One $500 Billion Fund Sees “Glorious Chaos” Within The Credit Carnage

While recent weeks have seen a surge of doom and gloom forecasts involving the US credit market, including dire assessments that a “death spiral” in credit ETFs may have begun following the recent blowout in both investment grade and high yield spreads…

… at least one fund is seeing a shiny silver lining amid the carnage.

According to AXA Investment Managers. corporate bonds have fallen so hard they’re officially in a bear market, which is great news for funds eager to dip their toes and BTFD, such as AXA which believes we have seen a “potential trough and buying opportunity in the ruins.”

“The market is trading with more attractive valuations than for most of the post-crisis period,” said Chris Iggo, AXA’s CIO for fixed income who manages over $500 billion in assets.

In a note on Monday, Iggo writes that “for anyone that is relatively optimistic that the U.S. will avoid a really nasty slowdown and that inflation will generally remain well behaved, then the time is getting closer to add to bonds.” And, like all other chronic buyt-the-dippers, Iggo predicts that after their dismal performance in 2018, dollar bonds “should race ahead next year.”

Unless of course, the Fed has already tightened into a recession, and keeps hiking rates for the foreseeable future as vice chair Clarida suggested earlier today.

Echoing the warning from Morgan Stanley over the weekend, in which the bank asked “how many idiosyncratic problems before we conclude that the issues in credit are not one off”…

… Iggo notes that issuer-specific risks are starting to look widespread, and that “given where we are in the economic cycle and given the increase in funding costs, especially in the U.S., it’s safe to say we are in something of a credit bear market.

But the reason why the AXA manager remains optimistic and recommends not ruling out the asset class just yet, Iggo believes that the economy is running not too hot or cold, where fundamentals may be “deteriorating” but “still positive on the whole.”

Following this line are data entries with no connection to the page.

Formula; Method; Remark; log10 of the desorption rate constant in s⁻¹ at 200 °C; log10 of the desorption rate constant in s⁻¹ at 300 °C; log10 of the desorption rate constant in s⁻¹ at 400 °C
Al/Co-terminated CoAl(110) with adsorbed CO; detailed balance with unit sticking on RPBE//rev-vdW-DF2; the same calculation in rev-vdW-DF2 missed its lab check on binding energies; -3.6; -0.3; 2.1
SiO_ads on molybdenum (321); detailed balance with unit sticking on optB88-vdW//rev-vdW-DF2; the same calculation in rev-vdW-DF2 missed its lab check on binding energies; -28.7; -20.8; -15.3
CO_ads on rhodium (111); detailed balance with unit sticking on optB88-vdW//rev-vdW-DF2; the same calculation in rev-vdW-DF2 missed its lab check on binding energies; -4.6; -1.0; 1.5
WH2Cp2 adsorbed on W(110); detailed balance with unit sticking on r2SCAN+rVV10//rev-vdW-DF2; "the same calculation in rev-vdW-DF2 missed its lab check on binding energies; some starts fell apart, so it may be short-lived"; -41.6; -31.2; -24.0
adsorbed NbCl₄ on Si-terminated NbSi₂(101̄2); detailed balance with unit sticking on RPBE//rev-vdW-DF2; the same calculation in rev-vdW-DF2 missed its lab check on binding energies; 6.2; 8.4; 9.8
Al(C₂H₅)₃ adsorbed on θ-CuAl₂(001) with Al termination; detailed balance with unit sticking on optB88-vdW//rev-vdW-DF2; the same calculation in rev-vdW-DF2 missed its lab check on binding energies; 4.8; 7.1; 8.6
CH₃CHCH₂ adsorbed on Si-terminated t-MoSi₂(112); detailed balance with unit sticking on r2SCAN+rVV10//rev-vdW-DF2; the same calculation in rev-vdW-DF2 missed its lab check on binding energies; 3.2; 5.7; 7.5
BH2N(C(CH3)(NCH3))(CH3) adsorbed on Cu(111); detailed balance with unit sticking on optB88-vdW//rev-vdW-DF2; the same calculation in rev-vdW-DF2 missed its lab check on binding energies; 6.8; 8.9; 10.4
C₂H₂_ads on platinum (111); detailed balance with unit sticking on RPBE//rev-vdW-DF2; the same calculation in rev-vdW-DF2 missed its lab check on binding energies; -2.5; 0.9; 3.3
adsorbed CoCl₂ on Si-terminated CoSi₂(111); detailed balance with unit sticking on optB88-vdW//rev-vdW-DF2; the same calculation in rev-vdW-DF2 missed its lab check on binding energies; -17.6; -11.5; -7.3
SiCl₂/TiSi(210) (Si termination, lattice parameters b < c < a); detailed balance with unit sticking on RPBE//rev-vdW-DF2; the same calculation in rev-vdW-DF2 missed its lab check on binding energies; 2.3; 4.8; 6.5
Ni/Si-terminated NiSi(111) with adsorbed HI; detailed balance with unit sticking on r2SCAN+rVV10//rev-vdW-DF2; "the same calculation in rev-vdW-DF2 missed its lab check on binding energies; some starts fell apart, so it may be short-lived"; 10.6; 11.2; 11.6
adsorbed NH₃ on Si-terminated NiSi₂(111); detailed balance with unit sticking on rev-vdW-DF2; this method missed its lab check on binding energies; 8.1; 9.3; 10.1
SiF₃I* on mixed Ru/Si-terminated RuSi(110) (CsCl structure); detailed balance with unit sticking on rev-vdW-DF2; this method missed its lab check on binding energies; 11.3; 12.0; 12.5
H₂O_ads on ruthenium (101̄5); detailed balance with unit sticking on RPBE//rev-vdW-DF2; the same calculation in rev-vdW-DF2 missed its lab check on binding energies; 11.2; 11.8; 12.2
cyclo[CH2CH2CH2CH2CHCH] adsorbed on Al-terminated γ-TiAl(110); detailed balance with unit sticking on optB88-vdW//rev-vdW-DF2; the same calculation in rev-vdW-DF2 missed its lab check on binding energies; 9.7; 10.7; 11.4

Computed values

We ran HSE06@PBE on GaAlN2 (P3m1) (at 12 gigapascals) and found that its calculated energy gap is 4.70 eV.

We ran HSE06 hybrid DFT on Ca2CoO3 (Immm) and found that its calculated energy gap is 2.50 eV.

When HP3-silicon disulfide ((001) in-plane biaxial strain of -1.6%) is calculated with HSE06 hybrid DFT, the calculated energy gap is 4.10 eV.

When LaTaAsO (P4/nmm) (using the LaTaPO cell parameters) is calculated with HSE06 hybrid DFT, the calculated energy gap is 0.00 eV.

When CaZn3SeTe3 (R3m) is calculated with GW (G0W0@HSE06), the calculated energy gap is 2.72 eV.

When SiGe (P63mc) is calculated with DFT-LDA, the calculated energy gap is 0.48 eV. Experiment gives Si0.5Ge0.5 (alloy, amorphous) an optical gap of 1.45 eV (film, hydrogenated a-Si,Ge:H, about 50 at.% Ge, glow discharge, Tauc plot).

We ran HSE12s on Ca2Rh3As (R-3m) and found that its calculated energy gap is 0.00 eV.

When Al4NP2As (Pmm2) (ε_[001] = -1%, uniaxial) is calculated with HLE17, the calculated energy gap is 1.56 eV.

We ran HSE06 hybrid DFT on NbHf3C4 (Pmmm) and found that its calculated energy gap is 0.00 eV.

We ran HSE06 hybrid DFT on GaAlB2AsP3 (Pm) and found that its calculated energy gap is 1.20 eV.

We ran OFR2 on YZrP2 (P4/mmm) and found that its calculated energy gap is 0.00 eV.

We ran MS-B86bl on RhAsTe (P213) and found that its calculated energy gap is 0.60 eV.

When SrAu2Zn2 (I4/mmm) is calculated with optPBE-vdW, the calculated energy gap is 0.00 eV.

When SnSi7 (Pmm2) is calculated with M11, the calculated energy gap is 4.76 eV.

We ran HSE06 hybrid DFT on AgY2Sc (P4/mmm) and found that its calculated energy gap is 0.00 eV.

We ran DFT (PBEsol) on Sc2Cu3Zn (P-3m1) (using the Sc2Ir3Zn cell parameters) and found that its calculated energy gap is 0.00 eV.

We ran HSE06 hybrid DFT on MgHgZnSe3 (P3m1) (biaxially strained by -3% in the (11-20) plane, cell otherwise fixed) and found that its calculated energy gap is 1.29 eV.

We ran HSE06 hybrid DFT on layered lithium cobalt oxide (ε_[1-100] = +1.2%, uniaxial) and found that its calculated energy gap is 4.19 eV.

When 1T-HfSe2 (P-3m1) (+1.5% biaxial strain in the (0001) plane, other dimensions held) is calculated with HSE06+D3(BJ), the calculated energy gap is 1.28 eV. In the lab, HfSe2 (P-3m1) shows a band gap of 1.13 eV (n-type).

We ran rVV10 on GaBrI2 (C2/m) and found that its calculated energy gap is 1.80 eV.

When CuAg2C3N3Se3 (Cm) is calculated with CAM-B3LYP, the calculated energy gap is 5.51 eV.

When Al2NP (Pmc21) (uniaxial ε_[010] = -4.5%, ε⊥ = 0) is calculated with DFT-LDA, the calculated energy gap is 0.73 eV.

When Mg4SSe3 (Pm-3m) (uniaxial ε_[110] = +1.6%, ε⊥ = 0) is calculated with optPBE-vdW, the calculated energy gap is 1.84 eV.

We ran DFT (PBEsol) on Li2CaMgBr4Cl2 (P1) (-1% uniaxial strain along [010]) and found that its calculated energy gap is 4.62 eV.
- calcium zinc nitride Ca₂ZnN₂ (I4/mmm, #139): r2SCAN with spin–orbit coupling (remark: The undoped crystal's own electrons and holes change the coefficient by 10 μV/K or more up to 10¹⁹ per cm³ at 900 K, and the second set's often at heavier doping and lower temperature too. Those values hang on the gap, and on giving electrons and holes the same relaxation time. r2SCAN usually makes a gap too narrow. HSE06 gives these bands a gap of 1.63 eV) undoped Seebeck coefficient (600 K) 20 μV/K, undoped Seebeck coefficient (900 K) 9 μV/K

Calculated properties

Mg$_{6}$S$_{2}$Se$_{3}$Te [P3m1]; DFT (r2SCAN); theoretical direct band gap: 1.976 eV
AlBP$_{2}$ [P-4m2]; HSEsol; theoretical direct band gap: 1.455 eV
Within HISS+SOC, V₃Al (Cmcm, #63) is found to have a calculated electronic band gap of 0.00 eV. When V3Al (A15, Pm-3n) is measured, the band gap is 0 eV (a metal, no gap).
HfTiV₂N₄ (Pmm2, #25) ([001] axis strained uniaxially by +1.6%) was studied in PBEsol, where its calculated electronic band gap equals 0.00 eV.
FeCoSi (Pnma, #62) (pressurized to 10 GPa) was studied in r2SCAN, where its calculated electronic band gap equals 0.00 eV.
Ca2AgPt3 (R-3m) was studied in LDA, where its calculated electronic band gap equals 0.00 eV.
Hf₃Zr₂TaN₆ (P3m1, #156) was studied in SOGGA11, where its calculated electronic band gap equals 0.00 eV.
Within HSE06, RhC₆N₆H₃ (P-31m, #162) is found to have a calculated electronic band gap of 7.10 eV.
Nb9S8 (P1) was studied in r2SCAN, where its calculated electronic band gap equals 0.00 eV.
CsMg₃CdBi₃ (Pmm2, #25) was studied in WC, where its calculated electronic band gap equals 0.36 eV.
HfZr₃Mo₂Si₄ (Amm2, #38) (+1% (001) biaxial strain) was studied in HSE06, where its calculated electronic band gap equals 0.00 eV.
Pb₃In₂O₅Se (P4/mmm, #123) (cell parameters taken from Ba₃In₂O₅Se) was studied in r2SCAN, where its calculated electronic band gap equals 0.39 eV.
Within HSE06, LiVSe₂ (R3m, #160) is found to have a calculated electronic band gap of 0.85 eV.
Rb4F3Br (Pmmm) was studied in LDA, where its calculated electronic band gap equals 4.00 eV.
Cs₂PbHgCl₆ (Fm-3m, #225) ([111] axis strained uniaxially by -3.6%) was studied in HSE06, where its calculated electronic band gap equals 2.20 eV.
CV2 (Pbcn) (at 10 GPa) was studied in r2SCAN, where its calculated electronic band gap equals 0.00 eV. In experiments on VC0.5 (alloy, orthorhombic, Pbcn) at ambient pressure, the band gap is 0 eV (a metal, no gap).
Ca2Si3O8 (C2/m) (+1% biaxial strain in the (001) plane) was studied in B3PW91, where its calculated electronic band gap equals 6.54 eV.
Within PBEsol+D3, AgBC₄PN₃ (R3m, #160) ([11-20] axis strained uniaxially by +2.4%) is found to have a calculated electronic band gap of 3.86 eV.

Cs₂InCmI₆ (Fm3̄m) / r2SCAN+rVV10 shifted to the HSE06 gap / refractive index at long wavelengths: 2.00 / electronic permittivity: 4.00 / refractive index at 589 nm: 2.11 / onset of direct absorption at 1 per μm: 2.85 eV / calculated onset above band gap: 0.23 eV / onset of direct absorption at 10 per μm: 4.07 eV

First-principles data

Formula  Symmetry  Functional  Result
lithium calcium platinum antimonide LiCaPtSb  F-43m  r²SCAN+rVV10  density 8.03 g/cm³; energy above competing phases 139 meV/atom; cohesive energy 4.03 eV/atom; states at Fermi level 0.02 per eV per atom
Bi2NiMnO6  P21/c  r²SCAN+U  density 8.99 g/cm³
tungsten sulfide WS4  Ibam  r²SCAN+rVV10  density 5.03 g/cm³; energy above competing phases 346 meV/atom; cohesive energy 4.34 eV/atom; states at Fermi level 0.42 per eV per atom
Zn4SeS3  Amm2  r2SCAN  density 4.24 g/cm³; energy above competing phases 59 meV/atom; cohesive energy 3.05 eV/atom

When O4SiSn (P6_3) is calculated with GGA-PBE, the volume is 20 Å³ per atom.
We ran HSE06@PBE on MoSe8W3 (Pmm2) (uniaxial [010] strain of +3%) and found that its computed direct band gap is 1.520 eV.
When α-caesium lead chloride (-1.6% (111) biaxial strain) is calculated with GGA-PBE, the strain energy is 1.373 meV/atom and the mean in-plane stress σ∥ (positive = tensile) is -0.375 GPa.
When In3Al5P8 (Cm) is calculated with PET-OMat-S (machine-learned potential), the wavenumber of the lowest-lying optical phonon at the Brillouin zone centre (negative if imaginary) is 50.73 1/cm.
We ran GGA-PBEsol on CaO6Sr2W (Fm-3m) (P = 8 GPa) and found that its a is 8.071 Å, its volumetric mass density is 6.255 g/cm³, its average nearest-neighbor distance is 2.109 Å, its d_min(Sr–first shell) is 2.856 Å, its distance from Sr to its farthest first-shell neighbor is 2.856 Å and its relative volume change is -5.304 %.
When H8In2Mg (P-3m1) is calculated with DFT-LDA, the harmonic average of the effective mass of holes over crystal directions is 0.813 m_e.
When As3Ga4P (I-42m) is calculated with GGA-PBE, the computed direct band gap is 0.496 eV. Measurements on As3Ga4P (alloy, F-43m) find a band gap of 1.72 eV (film, photoluminescence).
We ran GGA-PBEsol on HfO6Sr2Zr (P4/mmm) (P = 2.5 GPa) and found that its computed direct band gap is 3.697 eV.
When HfO6SiSn (P2) (uniaxial ε_[010] = +3%, ε⊥ = 0) is calculated with DFT-LDA, the average electron effective mass is 0.80 m_e.
We ran r2SCAN+D4 on Ag4Cu3In3 (Amm2) (P = 20 GPa) and found that its average DOS within approximately ±0.2 eV of the Fermi level is 0.233 states/eV per atom.
We ran rigid-ion Morse (force field) on tetragonal barium titanium oxide (uniaxial [100] strain of -1%) (remark: doubtful) and found that its strain energy is 0.546 meV/atom and its applied uniaxial stress (σ > 0 for tension) is -1.368 GPa.
We ran LDA (VWN) on CdLi3 (Fm-3m) (in the unit cell of Li3Pt) and found that its computed band gap is 0.0 eV.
Simulation summary

According to DFT-r2SCAN, ordered MgS0.5Se0.5 (space group P4/mmm) has a hole eff. mass (directional harmonic avg.) of 0.458 m0.
At the PET-OMat-S (machine-learned potential) level, Sr2PdWO6 (space group Fm-3m) shows an arithmetic mean of the Voigt and Reuss shear moduli of 51.09 GPa, an E_Hill of 135.2 GPa, a C11 of 238.4 GPa, a C12 of 71.83 GPa, a C44 of 36.44 GPa and a Hill-averaged Poisson ratio of 0.323.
First-principles data

crystal	symmetry	system	functional	remark	result
ruthenium aluminide (RuAl)	Pm-3m	-	r²SCAN	-	Bader charge of Ru (on the site beside 8 Al and 6 Ru) -2.05 e; Bader charge of Al (on the site beside 8 Ru and 6 Al) 2.05 e
Ru(0001) slab with an ordered (2×2) overlayer of O adatoms in threefold hcp positions (¼ monolayer)	-	surface Ru atom (bonded to O and 9 Ru, and to C and F of the adsorbate; 1.0 Å below the adsorbate-free surface's top heavy atom) beside reacted CF2 (split into CF (on Ru) and F (on Ru)), coverage = 0.99/nm2	r²SCAN on r²SCAN+rVV10 geometries	other products may be lower	Ru Bader charge (ground state) 0.50 e; Bader charge of Ru with the core hole (hole charge included) 0.15 e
Calculated properties

At the r²SCAN level, Si: silicon with 4 H added, structure fcde6e shows an energy from the start of -3.21 eV.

That analysis would have cost Iggo dearly at the start of the year because as Bloomberg notes, his is a glass-half-full take in a punishing year, with U.S. high-grade bonds down almost 4% in 2018.

But Iggo is confident that the rout is (almost) over, and calculates that debt prices have fallen so far that U.S. IG credit spreads would have to widen 20bps for a long position to underperform government bonds; yields would have to spike by more than 65 basis points to deliver a negative outright return, he estimates.

Still, as usual “bottom fishing” remains a virtually impossible taks, and as Iggo admits, finding the trough is the hard part given the “glorious chaos” gripping markets.

With Brexit, trade tensions, Italy’s battle with the European Union, a Chinese slowdown, and volatility weighing on global markets, it’s likely corporate bonds will cheapen further before prices reach a bottom, he said.

“It could get worse before it gets better but even today the entry point for credit is better than it has been for some time, an important consideration for investors with new money to invest or those with allocations out of equity markets,” Iggo said, hoping that greater fools will listen and jump in, helping him offload his book.